T2 (a) and T1 (b) distributions of crude oils in confined states in Berea sandstone with and without utilization of ZnO NPs

ZnO NPs demonstrate a hydrophobic/hydrophilic switching ability depending on the treatment (Myint et al. 2013) as well as super-oleophilic properties (Jianlin et al. 2018). These NPs can be useful for establishing the interphase between water and crude oil molecules. Hence, crude oil molecules are segregated and do not wet the pore walls. The possible decrease in the surface energy of the water/ZnO NPs upon confinement in sandstone pores and upon interactions with the pore walls could lead to segregation of the crude oils.

Conclusion

This study was conducted to exhibit the potential of hydrophilic ZnO nanoparticles in enhance oil recovery by improving fluids–rock interaction properties such as wettability alteration. The nanoparticles are active on wettability alteration due to their ability to adsorption on or interact with the surface of the rock and altering the wettability from oil wet toward water wet. Interfacial tension measurements showed that ZnO NPs were able to reduce the FW-oil IFT from 18 to 9.52 mN/m depending on the ZnO NP concentration and FW salinity. The minimum IFT values were obtained at an optimal salinity of 30,000 ppm of FW with 0.1 wt% nanofluid.

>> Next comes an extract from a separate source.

0.7284, 0.6666], ["O", 0.8047, 0.1019, 0.8772], ["Ga", 0.4802, 0.3065, 0.6957], ["O", 0.6431, 0.9904, 0.6772], ["O", 0.3273, 0.9406, 0.6783], ["O", 0.0226, 0.6533, 0.9307], ["Ga", 0.9573, 0.6349, 0.65], ["Ga", 0.1589, 0.4433, 0.9412], ["Al", 0.8074, 0.3519, 0.7984], ["Ga", 0.6561, 0.5392, 0.9451], ["Ga", 0.7072, 0.7887, 0.7592], ["O", 0.3806, 0.8826, 0.7857], ["O", 0.4979, 0.5338, 0.6223], ["N", 0.8443, 0.4142, 0.9027], ["O", 0.4683, 0.8881, 0.8578], ["O", 0.0112, 0.844, 0.666], ["O", 0.6035, 0.1483, 0.905], ["O", 0.537, 0.0257, 0.9627], ["O", 0.4726, 0.4022, 0.6653], ["N", 0.2724, 0.5887, 0.7864], ["O", 0.6346, 0.3518, 0.6244], ["Ga", 0.9203, 0.0625, 0.7407], ["O", 0.9742, 0.3649, 0.7988], ["O", 0.8212, 0.4879, 0.775], ["Ga", 0.4352, 0.7463, 0.7936], ["N", 0.306, 0.6454, 0.9514], ["Ga", 0.8835, 0.2706, 0.8924], ["N", 0.7455, 0.6252, 0.8173], ["O", 0.5071, 0.0238, 0.6256], ["N", 0.0813, 0.3425, 0.9053], ["O", 0.8933, 0.2171, 0.7514], ["O", 0.977, 0.0699, 0.7769], ["Ga", 0.4996, 0.7, 0.9297], ["O", 0.6803, 0.6844, 0.6719], ["N", 0.1763, 0.478, 0.8443], ["Ga", 0.1936, 0.2702, 0.6953], ["Ga", 0.2548, 0.3695, 0.8347], ["Ga", 0.3483, 0.6104, 0.6983], ["O", 0.1897, 0.8717, 0.963], ["O", 0.1849, 0.3881, 0.6248], ["O", 0.6328, 0.5082, 0.8734], ["O", 0.6643, 0.2256, 0.7763], ["O", 0.1902, 0.3516, 0.7568], ["Ga", 0.4483, 0.4322, 0.8829], ["O", 0.4846, 0.479, 0.9629], ["O", 0.9895, 0.9512, 0.725], ["Ga", 0.1711, 0.9955, 0.6438], ["N", 0.9015, 0.3067, 0.6776], ["Ga", 0.1244, 0.5456, 0.8131], ["O", 0.1956, 0.9979, 0.7926], ["N", 0.6083, 0.7472, 0.7943], ["O", 0.154, 0.8184, 0.7385], ["Ga", 0.3443, 0.4394, 0.6463], ["O", 0.8536, 0.1759, 0.6251], ["Ga", 0.2169, 0.7517, 0.9371], ["Ga", 0.6399, 0.3153, 0.9159], ["Al", 0.7402, 0.6159, 0.7035], ["O", 0.4428, 0.462, 0.8306], ["O", 0.386, 0.5495, 0.9004], ["Al", 0.0757, 0.044, 0.8025], ["O", 0.7478, 0.293, 0.7235], ["O", 0.6911, 0.8412, 0.6265], ["O", 0.9533, 0.9207, 0.8269], ["Ga", 0.7557, 0.7998, 0.8245], ["Ga", 0.2149, 0.8633, 0.8089], ["N", 0.1039, 0.6304, 0.6731], ["Ga", 0.5049, 0.1769, 0.6394], ["Ga", 0.9447, 0.317, 0.7177], ["N", 0.2333, 0.4411, 0.6778], ["O", 0.6969, 0.811, 0.8609], ["O", 0.9961, 0.5075, 0.6266], ["O", 0.3653, 0.174, 0.9638], ["Ga", 0.749, 0.3388, 0.6843], ["O", 0.3294, 0.147, 0.6256], ["O", 0.5208, 0.4188, 0.7708], ["Ga", 0.5058, 0.0255, 0.6916], ["Ga", 0.1274, 0.1866, 0.8947], ["Ga", 0.8022, 0.8288, 0.948], ["O", 0.6342, 0.8068, 0.9632], ["O", 0.9581, 0.9826, 0.9602], ["Ga", 0.8909, 0.473, 0.9419], ["Al", 0.9881, 0.8077, 0.7404], ["Ga", 0.6479, 0.5248, 0.6439], ["O", 0.0202, 0.9843, 0.6221], ["O", 0.8573, 0.9721, 0.668], ["Ga", 0.636, 0.9375, 0.875], ["N", 0.679, 0.6917, 0.921], ["O", 0.1875, 0.837, 0.627], ["Ga", 0.6735, 0.3811, 0.7517], ["Ga", 0.0355, 0.8873, 0.8593], ["O", 0.8147, 0.6789, 0.965], ["O", 0.031, 0.0035, 0.8854], ["O", 0.9153, 0.6618, 0.7175], ["Ga", 0.5619, 0.539, 0.8022], ["O", 0.5593, 0.8706, 0.9114], ["Ga", 0.0043, 0.9819, 0.6881], ["N", 0.0669, 0.6801, 0.8093], ["O", 0.0735, 0.4938, 0.7303], ["Ga", 0.9017, 0.6586, 0.7945], ["O", 0.006, 0.4346, 0.9633], ["O", 0.3888, 0.5499, 0.7316], ["O", 0.1719, 0.1197, 0.6731], ["O", 0.1437, 0.2229, 0.8122], ["O", 0.33, 0.2664, 0.7186], ["N", 0.5565, 0.2065, 0.678], ["O", 0.7812, 0.5161, 0.6734], ["Ga", 0.9856, 0.6108, 0.8922], ["Ga", 0.3121, 0.8635, 0.8757], ["O", 0.0152, 0.1846, 0.7096], ["Ga", 0.2694, 0.785, 0.6583], ["O", 0.2115, 0.9053, 0.8498], ["Ga", 0.6196, 0.817, 0.6636], ["Ga", 0.0464, 0.2633, 0.7831], ["O", 0.7226, 0.9602, 0.7463], ["Ga", 0.3378, 0.8719, 0.7472], ["Ga", 0.8206, 0.1208, 0.6606], ["Ga", 0.7409, 0.7004, 0.8847], ["Ga", 0.6874, 0.1171, 0.7492], ["Ga", 0.3739, 0.3904, 0.7485], ["Al", 0.3553, 0.3109, 0.9455], ["O", 0.5024, 0.016, 0.7311], ["O", 0.6998, 0.7121, 0.7267], ["O", 0.2282, 0.1686, 0.9237], ["N", 0.8284, 0.6624, 0.6261], ["O", 0.8891, 0.7861, 0.7703], ["O", 0.7797, 0.3835, 0.8327], ["Ga", 0.2104, 0.511, 0.8813], ["O", 0.2768, 0.2946, 0.8699], ["Ga", 0.2539, 0.0255, 0.9375]]}, "definitions": "The barrier for holes is the channel's valence edge less the insulator's, and that for electrons is the insulator's conduction edge less the channel's. By our own rule, the glass's valence edge passes over one filled level for every 20 anions, which in oxides usually puts it 0.2 to 0.7 eV under the highest, and with nitrogen can put it further. Its conduction edge passes over up to as many empty levels that are spread over fewer than ten atoms.", "run_times": ["r²SCAN and HSE06 on the channel's crystal (4 atoms): 11 s on 16 vCPUs (Intel Xeon).", "melt, quench and vibrations of the glass with PET-MAD, 6 runs (123 atoms): 2,472 to 3,175 s each on 4 vCPUs (AMD EPYC).", "r²SCAN relaxation of the glass in the DFT code, 6 runs (123 atoms): 132 to 253 s each on 16 vCPUs (AMD EPYC, Intel Xeon).", "levels of the glass in the DFT code, once with HSE06 and twice with dielectric-dependent PBE0, 6 runs (123 atoms): 309 to 691 s each on 16 vCPUs (AMD EPYC, Intel Xeon).", "melt and quench of the insulator on the channel with PET-MAD, 10 runs (311 atoms): 1,195 to 1,805 s each on 16 vCPUs (AMD EPYC, Intel Xeon).", "r²SCAN relaxation of the stack in the DFT code, 10 runs (401 atoms): 343 to 696 s each on 16 vCPUs (AMD EPYC, Intel Xeon)."]}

The effects of various concentrations of ZnO NP on wettability alterations, determined via contact angle measurements, indicated that depending on their concentration, the ZnO NPs were able to alter the wettability by changing the water–oil contact angle from 71° to 13°. When FW or crude oil was confined in the rock, deviations from their corresponding bulk dynamic behaviors were seen. This is attributed to the well-known confinement effect and is important because the NMR relaxation curves presented herein were acquired under confinement, where molecules have restricted motion. The percentage of clay-bound H2O/free fluid index was the highest in S4 with 1.0 PV NP treatment (for treated samples). The S4 treatment thus has a higher potential for wettability alteration under the confined state in porous rocks. A comparison of the T1/T2 ratio, an important parameter quantifying the affinity between the minerals and wetting fluid, also proved that the S4 treatment enables enhanced oil recovery because the T1(3)/T2(3) values are similar in only FW-saturated and S4 (1.0 PV) NP-treated samples. Based on these results, it is possible to alter wettability using ZnO NPs under a confined geometry in rock samples for EOR studies. Furthermore, the LF-NMR method would be optimal for assessing the conditions for NP treatment in EOR. The potential of LF-NMR relaxometry was also demonstrated in water–oil interaction investigations with NP treatment at the subsurface of the rock matrix under a confined geometry. LF-NMR is therefore a promising technique for rock core analysis, petroleum chemistry, and behavioral studies of inorganic NPs in rock cores. Finally, the theories of porous-media relaxation support the applications of LF-NMR technologies.